Start of READING PASSAGE

Re: searching/indexing pdf files from a web page

by Eric Frazier <ef(at)kwinternet.com>

 Date:  Tue, 23 Jul 2002 18:52:01 -0400
 To:  Hank Marquardt <hmarq(at)yerpso.net>
 Cc:  Ann Ezzell <amcbainezzell(at)alum.mit.edu>, "'Hank Marquardt'" <hmarq(at)yerpso.net>, "'Johnson, Mark'" <JohnsonM(at)issaquah.wednet.edu>, hwg-techniques(at)mail.hwg.org
  todo: View Thread, Original
Hi,

This stuff is easy. 

Take a look at http://www.kscripts.com and http://www.foolabs.com/xpdf/

Ksearch makes use of xpdf,  I have searched far and wide and nothing is as
easy to use as xpdf, even if you don't want to use Ksearch, they just were
smart enough to find xpdf and make good use of it. Follow the install
instructions for Ksearch, and life will be good. 


Eric 


At 08:34 PM 7/23/02 -0500, Hank Marquardt wrote:
>Good to know there is something out there ... but it seems to be MS only
>which limits it's utility some for me anyway.   I guess you could always
>use a windows box to do the indexing and then use the index on whatever
>platform you need ... 
>
>On Tue, Jul 23, 2002 at 06:15:38PM -0700, Ann Ezzell wrote:
>> 
>> As I pointed out to Mark off-list, there's an iFilter for PDFs that you
>> can install for Index Server / Indexing Services. Works like a charm.
>> 
>> To see an example of this in action, go here:
>> 
>> http://www.gpworldwide.com/_sitesearch/default.asp
>> 
>> Search for biosparging.
>> 
>> You should get 3 results, two of which are PDFs.
>> 
>> 
>> > -----Original Message-----
>> > From: owner-hwg-techniques(at)hwg.org 
>> > [mailto:owner-hwg-techniques(at)hwg.org] On Behalf Of Hank Marquardt
>> > Sent: Tuesday, July 23, 2002 6:00 PM
>> > To: Johnson, Mark
>> > Cc: hwg-techniques(at)mail.hwg.org
>> > Subject: Re: searching/indexing pdf files from a web page
>> > 
>> > 
>> > I guess this will depend on your definition of 'search' ...

End of READING PASSAGE

_ASSIGNED TASK_
Answer these from the email thread on searching and indexing PDF files:
1. Which program does Ksearch make use of?
2. What limits the usefulness of the tool for Hank Marquardt?
3. How many results should a search for biosparging return, and how many of them are PDFs?

Start of INFORMATION SHOWN

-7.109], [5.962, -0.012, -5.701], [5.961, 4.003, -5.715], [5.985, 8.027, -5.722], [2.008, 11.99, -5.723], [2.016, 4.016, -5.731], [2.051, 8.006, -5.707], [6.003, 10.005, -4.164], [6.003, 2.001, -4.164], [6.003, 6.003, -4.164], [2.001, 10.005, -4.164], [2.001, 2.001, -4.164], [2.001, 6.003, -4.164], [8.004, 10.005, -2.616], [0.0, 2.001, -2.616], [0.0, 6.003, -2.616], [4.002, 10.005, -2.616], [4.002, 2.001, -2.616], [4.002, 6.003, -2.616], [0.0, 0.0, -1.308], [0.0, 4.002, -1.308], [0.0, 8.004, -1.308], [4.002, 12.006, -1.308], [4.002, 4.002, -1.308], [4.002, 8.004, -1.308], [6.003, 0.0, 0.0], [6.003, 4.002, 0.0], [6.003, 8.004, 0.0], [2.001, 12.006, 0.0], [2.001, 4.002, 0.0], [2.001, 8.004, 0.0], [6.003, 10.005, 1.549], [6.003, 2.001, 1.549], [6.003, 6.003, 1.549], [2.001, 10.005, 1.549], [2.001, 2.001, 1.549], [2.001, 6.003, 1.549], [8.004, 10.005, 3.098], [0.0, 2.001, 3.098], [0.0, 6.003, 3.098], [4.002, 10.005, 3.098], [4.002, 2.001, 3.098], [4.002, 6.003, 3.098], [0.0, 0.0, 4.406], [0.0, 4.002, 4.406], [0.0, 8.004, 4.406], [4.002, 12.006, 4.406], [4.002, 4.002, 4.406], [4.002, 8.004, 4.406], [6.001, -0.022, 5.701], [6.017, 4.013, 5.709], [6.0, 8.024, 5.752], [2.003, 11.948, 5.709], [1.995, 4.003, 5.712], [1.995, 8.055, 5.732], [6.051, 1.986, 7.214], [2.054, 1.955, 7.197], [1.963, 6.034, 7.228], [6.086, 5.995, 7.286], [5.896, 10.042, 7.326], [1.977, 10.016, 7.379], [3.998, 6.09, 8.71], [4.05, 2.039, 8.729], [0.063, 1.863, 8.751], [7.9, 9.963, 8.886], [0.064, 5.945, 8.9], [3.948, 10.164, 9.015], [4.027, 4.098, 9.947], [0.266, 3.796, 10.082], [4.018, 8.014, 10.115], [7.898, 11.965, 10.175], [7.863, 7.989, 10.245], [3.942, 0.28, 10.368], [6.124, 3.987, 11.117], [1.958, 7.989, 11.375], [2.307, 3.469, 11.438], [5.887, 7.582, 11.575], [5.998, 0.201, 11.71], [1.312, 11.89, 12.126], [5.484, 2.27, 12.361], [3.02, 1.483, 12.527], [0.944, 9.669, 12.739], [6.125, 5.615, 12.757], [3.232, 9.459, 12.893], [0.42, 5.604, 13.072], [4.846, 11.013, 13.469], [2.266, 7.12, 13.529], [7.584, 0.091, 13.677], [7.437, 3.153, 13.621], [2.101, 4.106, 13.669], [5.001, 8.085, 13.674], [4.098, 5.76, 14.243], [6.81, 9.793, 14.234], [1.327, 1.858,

End of INFORMATION SHOWN
Start of INFORMATION SHOWN

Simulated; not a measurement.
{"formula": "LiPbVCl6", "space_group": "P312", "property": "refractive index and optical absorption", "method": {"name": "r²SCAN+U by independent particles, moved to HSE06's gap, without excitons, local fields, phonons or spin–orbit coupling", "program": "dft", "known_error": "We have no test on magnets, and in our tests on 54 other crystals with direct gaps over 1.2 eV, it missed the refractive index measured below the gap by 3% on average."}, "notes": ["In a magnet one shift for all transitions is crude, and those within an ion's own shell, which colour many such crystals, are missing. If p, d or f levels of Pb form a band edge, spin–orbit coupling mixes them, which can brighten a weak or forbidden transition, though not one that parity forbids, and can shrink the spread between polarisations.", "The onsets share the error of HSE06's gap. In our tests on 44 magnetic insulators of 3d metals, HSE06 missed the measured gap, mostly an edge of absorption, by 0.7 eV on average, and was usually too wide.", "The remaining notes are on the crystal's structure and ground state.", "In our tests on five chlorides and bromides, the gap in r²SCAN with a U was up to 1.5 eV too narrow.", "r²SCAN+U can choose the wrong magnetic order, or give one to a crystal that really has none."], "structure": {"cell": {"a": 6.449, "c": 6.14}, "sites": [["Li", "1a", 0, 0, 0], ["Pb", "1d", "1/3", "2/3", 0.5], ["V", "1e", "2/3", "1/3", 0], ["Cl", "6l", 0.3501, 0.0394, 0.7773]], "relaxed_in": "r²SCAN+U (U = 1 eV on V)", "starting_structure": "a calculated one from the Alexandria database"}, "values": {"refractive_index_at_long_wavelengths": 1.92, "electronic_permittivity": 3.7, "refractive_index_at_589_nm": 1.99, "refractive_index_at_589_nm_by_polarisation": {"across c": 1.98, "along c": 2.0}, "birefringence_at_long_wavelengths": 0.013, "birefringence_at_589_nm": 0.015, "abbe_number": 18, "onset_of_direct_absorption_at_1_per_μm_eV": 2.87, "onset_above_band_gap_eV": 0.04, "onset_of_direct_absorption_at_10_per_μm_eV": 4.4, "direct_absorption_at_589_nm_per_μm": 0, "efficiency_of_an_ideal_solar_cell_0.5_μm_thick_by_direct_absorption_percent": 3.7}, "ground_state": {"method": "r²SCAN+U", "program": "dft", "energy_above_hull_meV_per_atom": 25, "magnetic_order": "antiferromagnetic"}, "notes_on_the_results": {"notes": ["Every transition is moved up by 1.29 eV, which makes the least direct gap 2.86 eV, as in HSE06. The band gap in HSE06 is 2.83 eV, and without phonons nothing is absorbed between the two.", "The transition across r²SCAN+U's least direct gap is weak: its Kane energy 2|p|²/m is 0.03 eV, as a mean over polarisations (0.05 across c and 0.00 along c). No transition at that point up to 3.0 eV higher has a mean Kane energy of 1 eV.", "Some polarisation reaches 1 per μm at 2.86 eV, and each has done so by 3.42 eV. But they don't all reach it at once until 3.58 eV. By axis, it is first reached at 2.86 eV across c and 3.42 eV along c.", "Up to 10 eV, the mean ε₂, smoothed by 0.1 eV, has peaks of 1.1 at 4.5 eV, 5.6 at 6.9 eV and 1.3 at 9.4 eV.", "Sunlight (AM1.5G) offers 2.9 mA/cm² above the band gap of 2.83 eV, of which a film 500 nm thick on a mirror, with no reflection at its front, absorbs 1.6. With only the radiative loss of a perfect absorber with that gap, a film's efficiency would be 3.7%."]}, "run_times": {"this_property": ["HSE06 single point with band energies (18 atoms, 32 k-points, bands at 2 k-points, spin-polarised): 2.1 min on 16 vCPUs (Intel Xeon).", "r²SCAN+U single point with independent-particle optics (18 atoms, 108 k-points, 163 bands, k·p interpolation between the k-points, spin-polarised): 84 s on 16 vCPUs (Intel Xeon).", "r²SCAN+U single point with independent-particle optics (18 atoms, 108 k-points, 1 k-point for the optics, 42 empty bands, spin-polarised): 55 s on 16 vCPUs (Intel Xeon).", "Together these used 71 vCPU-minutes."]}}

End of INFORMATION SHOWN

_EXERCISE ANSWER_
1. xpdf
2. It seems to be MS only.
3. 3 results, two of which are PDFs.